What changed
The fixed repo rate under the Liquidity Adjustment Facility was reduced by 100 basis points from 6.5% to 5.5% with immediate effect. Consequently, the standing liquidity facilities provided to banks (export credit refinance) and Primary Dealers (collateralised liquidity support) will be available at the revised repo rate of 5.5% from January 3, 2009.
What it means for you
Banks and Primary Dealers will now get cheaper liquidity from RBI, reducing their cost of funds for export credit refinance and collateralised support. This rate cut is part of RBI's broader easing cycle to support economic activity during the global financial crisis.
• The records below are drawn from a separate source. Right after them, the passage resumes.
Compound	Symmetry	Case	Theory	Outward shift δz of outer Br atoms with respect to mid-slab [Å]
orthorhombic SrBr<sub>2</sub> (strontium bromide)	Pnma	(101)-oriented surface, terminated by a half layer of Br, with Sr beneath	r2SCAN+rVV10	0.32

DFT results

rutile SnO2 (P42/mnm), +2.4% uniaxial strain along [100], other dimensions held by DSH => computed Eg 3.8 eV; vs experiment: unstrained SnO2 (P42/mnm): band gap = 3.6 eV (bulk)
SnSe2O6 (P21/c) by HSE => length of lattice vector a 4.852 Å, unit-cell edge length b 8.580 Å, c-axis lattice parameter 7.197 Å, density 4.469 g/cm3, mean nearest-neighbour (NN) spacing 1.732 Å, angle β between the conventional lattice vectors a and c 112.4 degrees; vs experiment: a = 4.784, b = 8.529, c = 6.943 Å (single crystal, single-crystal X-ray diffraction, on the paper's own axes), density = 4.68 g/cm³ (β, monoclinic, single crystal, calculated from X-ray cell)
Al3BSb4 (Amm2, #38) by GGA-PBEsol => volume 26 Å³/atom
SrCaAuSb (F-43m, #216), +1.5% [100] uniaxial strain, lateral dimensions fixed by GGA-PBEsol => lowest zone-center optical phonon frequency (negative if imaginary) 38.72 cm⁻¹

First-principles data

crystal  symmetry  theory  cell volume per atom [A^3/atom]
Mo2B2O9  Pm  r2SCAN  12.7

[r²SCAN] Ni4GeSi3 in Pm: mean density of states in a window of roughly ±0.4 eV centred on E_F = 0.261 states/eV per atom
[HSE06@PBE] MgZnO2, slab cut parallel to the (010) plane, ~11 Å slab cut parallel to {10-10} of the hexagonal parent structure, with Sn occupying the outermost Mg sites: electron affinity (EA) = 3.15 eV
[GGA-PBE] PtNi4Al5 (110) in P4/mmm, 8.2 Å thick: mean density of states in a window of roughly ±0.2 eV centred on E_F = 0.465 states/eV per atom
[GGA-PBE] CoNiGe4 in R-3m, neutral Ge on the Co site (Ge_{Co}), 24 atoms per supercell: mean density of states in a window of roughly ±0.4 eV centred on E_F = 0.379 states/eV per atom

Lower borrowing costs should help banks pass on benefits to exporters and improve overall liquidity conditions.
What you must do
- Update your treasury systems to reflect the new repo rate of 5.5% for all standing liquidity facilities effective January 3, 2009.
- Review your export credit refinance availed from RBI to ensure interest calculations align with the revised rate.
- Communicate the rate change to your export credit and treasury teams for accurate pricing and reporting.
- Assess the impact on your net interest margin and liquidity position given the cheaper funding source.
Who it affects
All Scheduled Banks (excluding RRBs), Primary Dealers, Export credit refinance borrowers, Treasury departments of banks and PDs
What is the new repo rate under LAF?
The fixed repo rate has been reduced by 100 basis points from 6.5% to 5.5% with immediate effect from January 2, 2009.
From when will the standing liquidity facilities be available at the new rate?
The standing liquidity facilities for banks (export credit refinance) and Primary Dealers (collateralised liquidity support) will be available at the revised repo rate of 5.5% from January 3, 2009.